— Exercise description —
According to the path planning project text, which file must be edited in order to sign the license for the code?

— Text for analysis —
Project 3: Path Planning

In this project, we will write a path planning algorithm, which will find a path to any goal in a map. When you've completed the project, you'll be able to find paths like this one:

Getting the Code
- Editing the code on Replit
Project Description
- Path Planning on the Robot
Advanced Extensions
Code Overview
Task Summary
Advanced Extension: Distance Transform

Read these instructions for:

C++ Python

Getting the Code

To get the template code for this project, see your course page for the GitHub Classroom assignment link.

You should always sign the license for your code by editing the file LICENSE.txt. Replace <COPYRIGHT HOLDER> with the names of all teammates, separated by commas. Replace <YEAR> with the current year.

P3.0: In the file LICENSE.txt, replace <COPYRIGHT HOLDER> with the names of all teammates, separated by commas. Replace <YEAR> with the current year.

Editing the code on Replit

Much of the code for this project can be run without using the robot, using a webapp we have made for testing your code. When your code is working, you can then run it on the robot.

You can use Replit to run your code by connecting your code repository to a Repl. Instructions are available on the Replit website.

Warning: Make sure you are following your class regulations regarding public code if using Replit. Replit free accounts only allow public projects, which would make your project code accessible to anyone on the internet. Follow your instructor's guidance for running this code locally.

Project Description

We will implement Breadth First Search within robot maps. We also provide an advanced extension to implement the A-Star search algorithm, as discussed in lecture.

To help you develop your algorithm, we have created a webapp which you can use to test your algorithm. You can find a tutorial on how to use it here. The code can be run in Replit for testing purposes, using provided test maps, or maps that you have downloaded from the robot. It will output a file that you can use in the webapp to visualize your code. Once your planning algorithm is working, you can run it on your robot using a real robot map.

— Listed entries —
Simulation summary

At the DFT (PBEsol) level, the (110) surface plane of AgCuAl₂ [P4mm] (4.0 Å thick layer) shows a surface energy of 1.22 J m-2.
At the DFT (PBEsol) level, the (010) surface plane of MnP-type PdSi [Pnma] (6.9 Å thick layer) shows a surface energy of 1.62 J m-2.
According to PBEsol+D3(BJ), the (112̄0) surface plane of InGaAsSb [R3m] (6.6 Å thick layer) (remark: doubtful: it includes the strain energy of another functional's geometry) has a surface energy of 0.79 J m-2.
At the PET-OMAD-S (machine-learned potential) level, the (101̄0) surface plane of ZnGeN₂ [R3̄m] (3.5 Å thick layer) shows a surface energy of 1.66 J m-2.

* * *

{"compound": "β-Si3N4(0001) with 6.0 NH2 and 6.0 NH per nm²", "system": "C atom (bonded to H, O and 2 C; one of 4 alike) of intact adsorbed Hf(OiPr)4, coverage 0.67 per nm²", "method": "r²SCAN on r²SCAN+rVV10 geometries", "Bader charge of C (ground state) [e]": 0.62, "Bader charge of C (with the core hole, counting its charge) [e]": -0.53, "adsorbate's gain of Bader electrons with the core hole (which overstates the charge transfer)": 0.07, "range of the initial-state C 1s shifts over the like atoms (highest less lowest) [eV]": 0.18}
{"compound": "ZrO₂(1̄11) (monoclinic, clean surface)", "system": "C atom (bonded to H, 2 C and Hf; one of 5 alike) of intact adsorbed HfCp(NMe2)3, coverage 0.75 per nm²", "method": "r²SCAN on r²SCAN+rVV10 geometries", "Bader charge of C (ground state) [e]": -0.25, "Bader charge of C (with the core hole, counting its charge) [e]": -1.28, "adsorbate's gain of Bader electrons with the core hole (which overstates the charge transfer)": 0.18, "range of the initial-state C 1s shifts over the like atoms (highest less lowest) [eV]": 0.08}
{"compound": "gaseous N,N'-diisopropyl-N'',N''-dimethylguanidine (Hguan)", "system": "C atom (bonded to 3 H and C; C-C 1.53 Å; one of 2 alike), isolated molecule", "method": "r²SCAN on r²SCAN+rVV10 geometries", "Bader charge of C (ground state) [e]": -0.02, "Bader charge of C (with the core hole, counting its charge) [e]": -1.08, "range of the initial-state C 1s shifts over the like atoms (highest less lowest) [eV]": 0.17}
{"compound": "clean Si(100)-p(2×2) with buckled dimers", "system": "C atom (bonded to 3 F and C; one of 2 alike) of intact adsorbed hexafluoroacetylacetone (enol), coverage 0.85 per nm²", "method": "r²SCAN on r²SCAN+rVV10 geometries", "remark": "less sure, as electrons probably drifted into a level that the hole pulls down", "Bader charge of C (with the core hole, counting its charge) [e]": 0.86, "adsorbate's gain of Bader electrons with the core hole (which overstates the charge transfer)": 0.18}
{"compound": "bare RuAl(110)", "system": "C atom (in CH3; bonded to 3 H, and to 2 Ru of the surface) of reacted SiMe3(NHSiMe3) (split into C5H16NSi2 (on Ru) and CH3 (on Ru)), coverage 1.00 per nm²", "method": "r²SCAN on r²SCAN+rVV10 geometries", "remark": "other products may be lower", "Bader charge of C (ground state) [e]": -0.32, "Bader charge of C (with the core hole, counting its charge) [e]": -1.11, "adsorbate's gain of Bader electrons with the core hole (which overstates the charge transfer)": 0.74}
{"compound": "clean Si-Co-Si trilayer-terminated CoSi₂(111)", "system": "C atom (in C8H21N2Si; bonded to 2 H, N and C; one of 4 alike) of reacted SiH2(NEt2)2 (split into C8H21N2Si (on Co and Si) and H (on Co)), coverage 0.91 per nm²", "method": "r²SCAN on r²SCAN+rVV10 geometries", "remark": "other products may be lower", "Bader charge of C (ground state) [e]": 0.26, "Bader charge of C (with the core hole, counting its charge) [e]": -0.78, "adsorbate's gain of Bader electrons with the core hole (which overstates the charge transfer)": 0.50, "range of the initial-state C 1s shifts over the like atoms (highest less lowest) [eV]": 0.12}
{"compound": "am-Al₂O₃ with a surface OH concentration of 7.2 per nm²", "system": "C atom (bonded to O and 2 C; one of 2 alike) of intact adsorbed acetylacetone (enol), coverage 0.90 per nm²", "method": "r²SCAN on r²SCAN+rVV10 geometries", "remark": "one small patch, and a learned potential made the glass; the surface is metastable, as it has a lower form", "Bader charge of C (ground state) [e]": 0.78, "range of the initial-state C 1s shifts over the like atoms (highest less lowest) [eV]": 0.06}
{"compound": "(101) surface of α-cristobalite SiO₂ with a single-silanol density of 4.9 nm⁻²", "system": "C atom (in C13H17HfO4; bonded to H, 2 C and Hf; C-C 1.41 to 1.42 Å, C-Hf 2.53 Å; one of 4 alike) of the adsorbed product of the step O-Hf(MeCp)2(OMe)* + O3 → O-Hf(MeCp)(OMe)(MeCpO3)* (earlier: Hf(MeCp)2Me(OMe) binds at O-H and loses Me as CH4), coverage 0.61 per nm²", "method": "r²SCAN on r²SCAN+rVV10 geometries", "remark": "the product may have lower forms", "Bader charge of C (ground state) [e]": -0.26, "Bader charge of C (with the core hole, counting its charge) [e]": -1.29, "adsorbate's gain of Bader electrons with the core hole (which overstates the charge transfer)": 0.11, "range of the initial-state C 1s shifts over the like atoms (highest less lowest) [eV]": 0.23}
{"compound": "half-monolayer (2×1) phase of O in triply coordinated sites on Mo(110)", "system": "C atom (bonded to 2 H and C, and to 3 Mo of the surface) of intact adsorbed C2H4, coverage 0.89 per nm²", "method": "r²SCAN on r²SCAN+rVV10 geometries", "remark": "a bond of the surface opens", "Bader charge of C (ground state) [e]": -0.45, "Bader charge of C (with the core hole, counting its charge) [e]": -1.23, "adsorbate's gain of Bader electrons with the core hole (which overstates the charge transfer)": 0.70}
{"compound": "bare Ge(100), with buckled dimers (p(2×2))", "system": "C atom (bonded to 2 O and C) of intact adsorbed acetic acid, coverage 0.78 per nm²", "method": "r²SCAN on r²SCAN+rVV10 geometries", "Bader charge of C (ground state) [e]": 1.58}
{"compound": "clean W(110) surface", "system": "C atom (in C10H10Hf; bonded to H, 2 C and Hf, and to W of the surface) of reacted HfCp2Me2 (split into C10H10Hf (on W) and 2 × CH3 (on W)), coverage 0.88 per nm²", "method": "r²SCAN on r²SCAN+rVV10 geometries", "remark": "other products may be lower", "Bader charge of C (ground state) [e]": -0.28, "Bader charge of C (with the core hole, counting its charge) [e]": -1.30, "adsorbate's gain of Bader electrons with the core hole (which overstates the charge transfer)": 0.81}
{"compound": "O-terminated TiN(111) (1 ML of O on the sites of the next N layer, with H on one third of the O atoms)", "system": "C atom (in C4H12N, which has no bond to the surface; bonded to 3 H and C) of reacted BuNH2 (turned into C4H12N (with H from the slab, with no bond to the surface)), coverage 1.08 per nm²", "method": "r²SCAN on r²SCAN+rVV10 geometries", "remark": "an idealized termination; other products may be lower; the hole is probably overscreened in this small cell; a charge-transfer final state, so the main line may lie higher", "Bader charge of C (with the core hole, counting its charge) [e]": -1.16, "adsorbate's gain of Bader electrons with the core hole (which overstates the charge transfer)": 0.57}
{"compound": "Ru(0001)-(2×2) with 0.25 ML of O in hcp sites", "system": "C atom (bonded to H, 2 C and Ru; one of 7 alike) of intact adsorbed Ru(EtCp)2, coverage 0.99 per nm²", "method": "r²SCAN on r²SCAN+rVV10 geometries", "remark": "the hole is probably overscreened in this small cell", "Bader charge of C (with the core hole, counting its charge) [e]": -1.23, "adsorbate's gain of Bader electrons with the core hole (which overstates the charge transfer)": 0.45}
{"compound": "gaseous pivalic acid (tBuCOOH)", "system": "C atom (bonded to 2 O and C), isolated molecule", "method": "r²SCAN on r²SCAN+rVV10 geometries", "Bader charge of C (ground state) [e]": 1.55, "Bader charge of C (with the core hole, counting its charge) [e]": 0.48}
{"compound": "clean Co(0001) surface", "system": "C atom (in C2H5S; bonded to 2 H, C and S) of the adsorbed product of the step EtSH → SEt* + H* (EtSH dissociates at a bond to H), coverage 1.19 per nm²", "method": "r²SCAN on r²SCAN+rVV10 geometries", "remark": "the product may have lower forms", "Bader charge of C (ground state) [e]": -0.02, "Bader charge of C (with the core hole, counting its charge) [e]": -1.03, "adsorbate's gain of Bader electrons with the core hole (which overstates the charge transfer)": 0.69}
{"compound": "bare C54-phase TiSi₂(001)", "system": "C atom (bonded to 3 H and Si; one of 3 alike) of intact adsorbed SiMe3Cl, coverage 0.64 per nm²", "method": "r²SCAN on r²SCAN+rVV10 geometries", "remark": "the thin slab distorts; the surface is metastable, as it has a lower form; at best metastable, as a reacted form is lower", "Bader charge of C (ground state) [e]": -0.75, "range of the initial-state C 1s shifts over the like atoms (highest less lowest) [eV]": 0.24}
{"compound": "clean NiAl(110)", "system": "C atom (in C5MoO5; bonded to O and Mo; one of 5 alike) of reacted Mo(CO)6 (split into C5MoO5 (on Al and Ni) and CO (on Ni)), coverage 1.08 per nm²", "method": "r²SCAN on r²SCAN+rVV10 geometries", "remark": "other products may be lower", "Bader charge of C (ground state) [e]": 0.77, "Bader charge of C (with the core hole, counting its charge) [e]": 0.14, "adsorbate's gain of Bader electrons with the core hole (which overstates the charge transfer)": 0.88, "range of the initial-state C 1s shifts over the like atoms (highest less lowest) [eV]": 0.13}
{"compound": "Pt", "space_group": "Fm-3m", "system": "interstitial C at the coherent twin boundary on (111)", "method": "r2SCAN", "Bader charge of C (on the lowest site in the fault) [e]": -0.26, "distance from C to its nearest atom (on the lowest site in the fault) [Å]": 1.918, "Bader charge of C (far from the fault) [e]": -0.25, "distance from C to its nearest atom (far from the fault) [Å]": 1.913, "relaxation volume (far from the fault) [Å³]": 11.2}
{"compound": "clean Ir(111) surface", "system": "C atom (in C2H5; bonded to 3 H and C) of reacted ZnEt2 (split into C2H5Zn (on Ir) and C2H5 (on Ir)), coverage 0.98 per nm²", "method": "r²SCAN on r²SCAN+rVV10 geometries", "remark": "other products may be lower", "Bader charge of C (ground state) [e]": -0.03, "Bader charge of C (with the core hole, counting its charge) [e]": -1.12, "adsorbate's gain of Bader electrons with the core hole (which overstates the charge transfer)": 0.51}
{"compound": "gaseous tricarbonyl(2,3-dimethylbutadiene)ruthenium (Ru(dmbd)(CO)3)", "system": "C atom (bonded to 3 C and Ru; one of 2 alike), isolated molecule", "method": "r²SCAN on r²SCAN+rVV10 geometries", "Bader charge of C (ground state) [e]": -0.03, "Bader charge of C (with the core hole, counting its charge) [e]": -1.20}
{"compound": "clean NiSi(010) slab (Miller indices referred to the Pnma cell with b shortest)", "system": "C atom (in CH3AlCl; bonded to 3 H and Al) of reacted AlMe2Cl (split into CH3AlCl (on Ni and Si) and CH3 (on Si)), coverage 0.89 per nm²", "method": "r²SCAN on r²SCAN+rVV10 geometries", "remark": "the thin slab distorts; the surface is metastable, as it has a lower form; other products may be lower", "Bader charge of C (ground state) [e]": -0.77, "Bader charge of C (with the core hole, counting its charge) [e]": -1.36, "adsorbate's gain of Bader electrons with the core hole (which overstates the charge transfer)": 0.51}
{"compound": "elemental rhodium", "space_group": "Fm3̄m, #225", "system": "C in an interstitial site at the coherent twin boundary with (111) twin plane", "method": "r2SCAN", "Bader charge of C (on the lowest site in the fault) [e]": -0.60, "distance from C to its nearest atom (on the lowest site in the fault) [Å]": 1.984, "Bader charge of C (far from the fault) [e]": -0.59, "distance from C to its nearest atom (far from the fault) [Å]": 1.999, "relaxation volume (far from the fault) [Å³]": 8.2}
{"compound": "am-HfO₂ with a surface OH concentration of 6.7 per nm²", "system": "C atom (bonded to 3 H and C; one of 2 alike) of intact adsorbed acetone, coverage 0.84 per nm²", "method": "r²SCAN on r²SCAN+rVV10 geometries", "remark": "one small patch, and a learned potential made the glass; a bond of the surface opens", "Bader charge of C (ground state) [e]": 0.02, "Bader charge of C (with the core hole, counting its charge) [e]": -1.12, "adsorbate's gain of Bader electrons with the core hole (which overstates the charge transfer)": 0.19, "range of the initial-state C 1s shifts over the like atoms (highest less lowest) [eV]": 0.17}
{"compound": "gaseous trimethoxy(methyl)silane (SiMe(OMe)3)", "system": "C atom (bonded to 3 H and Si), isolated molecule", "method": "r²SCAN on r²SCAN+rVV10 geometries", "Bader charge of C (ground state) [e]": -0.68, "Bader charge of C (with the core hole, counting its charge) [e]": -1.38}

— Output —
LICENSE.txt